In the Meetjestad project, we have a basic environmental measurement platform going, with just over a hundred nodes deployed in the field, using TTN for our datatransfer. We have a basic data storage in place now, but we’re running into problems in terms of scalability an flexibility. We have some ideas on how to fix this (details below), but before starting to reinventing our own set of wheels, we’re wondering: Is anyone else also running into these same problems? How are others solving their data processing and storage needs? Are there existing platforms that would handle (part of) our needs? Would a solution like we describe be interesting to others too?
Current situation
We have a number of nodes running in the field, measurement temperature and humidity. These send their data to TTN, which is read by a custom python script, which decodes the packets and writes it to our database. From there, we have a number of PHP scripts that make the data available online.
Problems
- When we experiment with different boards, sensors, etc. we need to change the packet format. Currently, this means also changing the python forwarder script, create a database table, and data export scripts. This is problematic, because:
- This requires administrator access to the server, which means involving one of a few people within our organisation that have access.
- This requires a fairly advanced and broad skillset.
- Other communities are interested in reusing our designs and systems. The simplest version is to just copy our designs, hardware and server backend, but that requires quite some investment on their part. Alternatively, they can use our systems as-is, but then they have not flexibility in customizing the data collected.
- Ideally, they could get started with our hardware and systems right away, doing all the needed customization through well-defined interfaces (either in the firmware on the node itself, or through some web interface).
Intended solution
- Build a generic data collection system, where (in short) a node sends a metadata packet on startup that describes the data that will be sent in subsequent packets.

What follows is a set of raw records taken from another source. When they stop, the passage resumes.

Simulation summary

DFT-r2SCAN predicts that neutral V_Ta (next to 2 C and 1 N) in Ta4CN (C2/m) (calculated in a cell of 36 atoms) has a mean outward relaxation of the nearest neighbours around the defect of 0.069 Å and a largest atomic shift in the host crystal of 0.082 Å.
r2SCAN+SOC predicts that Ti3RuPd4 (P4/mmm) has a DOS within ~0.4 eV of EF of 0.505 states/eV per atom.
r2SCAN+SOC gives Y3Sc2SiTe5 (C2/m) (remark: doubtful: it includes the strain energy of another functional's geometry) an enthalpy of mixing ΔH_mix from the C2/m end members Sc5SiTe5 and Y5SiTe5 of 11.90 meV/atom.
MACE-MPA-0 (machine-learned potential) gives neutral Sn_Ge (next to 1 Si and 3 Sn) in ordered Si0.5Ge0.25Sn0.25 (P3m1) (36-atom supercell, elemental reference states) a formation energy of 0.4 eV.
SOGGA gives Ta3S2 (I4/mmm) a DOS within ~0.4 eV of EF of 0.524 states/eV per atom.
DFT-r2SCAN predicts that neutral V_Ta in TaIr2Ga (P4/mmm) (calculated in a cell of 32 atoms) has a DOS within ~0.4 eV of EF of 0.402 states/eV per atom.
optPBE-vdW gives Sc2TaCo3 (P4/mmm) an atomic volume of 15 Å³/atom.
DFT-r2SCAN predicts that the (0001) surface of MoPd2 (R-3m) (6.7 Å film) has a work function of 4.2 eV.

- This metadata packet defines a numer of channels/variables that will be sent, along with metadata about these variables (measured quantity, sensor type, etc.).

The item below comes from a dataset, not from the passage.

Simulation summary

MgPtAl₂ [No. 63], element: Pt
functional: PET-MAD, harmonic, on a structure that the potential relaxed and DFT didn't
root-mean-square displacement of Pt along one axis at 298 K by a learned potential: 0.085 Å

- On the server side, all data is stored an can be flexibly grouped, downloaded, processed, etc.
- Additionally, the owner / maintainer of a node should be able to adapt metadata about the node (e.g. what enclosure is it in? Is it in a shady or sunny spot? If it is on a wall, what direction does it face?
- Additionally, data should be stored in a flexible way, that allows processing of data, and reprocessing older data again (e.g. with updated ideas of what constitutes invalid data)